→ **Task details**
Once you reach the line that holds "Q: What does HSE06" in the listing below, output it and every line after it through the line that holds "A: The PBEsol-calculated", word for word.

→ **Records**

First-principles data

Task: estimate the PBE result for rhombohedral CoCrF6 [R-3].
Answer: formation energy from the elements -2.2 eV per atom

Task: estimate the r²SCAN+rVV10 result for orthorhombic Hg2PO3F [Ibam].
Answer: atomic volume 17 Å^3/atom
Experimentally, it has a volume of 17.48 Å³/atom (298 K, diffraction).

Q: What does a learned potential, which relaxed it where DFT didn't give for trigonal KMnNi2P2 [P-3m1]?
A: The MLIP-optimized volume is 16.66 Å^3/atom, the MLIP formation energy of the MLIP-relaxed structure is -0.512 eV per atom and the ΔE_hull from MLFF-only structural relaxation is 36 meV/atom.

Q: What does r2SCAN give for monoclinic SrCaSi2N4 [C2]?
A: The volumetric mass density is 3.96 g/cm^3 and the cohesive energy per atom is 5.42 eV per atom.

Task: estimate the r²SCAN+rVV10, from the elastic constants result for triclinic BaIn2SiS6 [P1].
Answer: longitudinal sound velocity vl (polycrystalline average) 3.81 km/s, polycrystalline transverse sound velocity 1.98 km/s and θD from the elastic constants Cij 221 K

Task: estimate the r2SCAN result for tetragonal Na2HgBi [P4/mmm].
Answer: atomic volume 26 Å^3/atom

Task: estimate the r2SCAN result for Mn2Co5P [P4/mmm].
Answer: atomic volume 11 Å^3/atom

Task: estimate the PBE result for Ca2PN3 [Cmc21].
Answer: formation energy from the elements -1.0 eV per atom

Task: estimate the r²SCAN+rVV10 result for tetragonal FeOCl·4H2O [P4/m].
Answer: largest atomic magnetic moment 3.73 μB, μ_0M_s 0.00 T and energy change from FM to the most stable non-FM ordering -199 meV per magnetic atom

Q: What does HSE06 give for orthorhombic CaSnO3 [Pnma]?
A: The computed minimum direct band gap is 4.37 eV.

Q: What does PBEsol, Reuss's bound at 300 K give for tetragonal LiGeBO4 [I-4]?
A: The PBEsol-calculated K_Reuss at 300 K is 87 GPa.

Task: estimate the r²SCANh result for orthorhombic Zn2SiS4 [Pmc21].
Answer: net magnetic moment μ 0.0 μB/atom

→ **Response area**
Q: What does HSE06 give for orthorhombic CaSnO3 [Pnma]?
A: The computed minimum direct band gap is 4.37 eV.

Q: What does PBEsol, Reuss's bound at 300 K give for tetragonal LiGeBO4 [I-4]?
A: The PBEsol-calculated K_Reuss at 300 K is 87 GPa.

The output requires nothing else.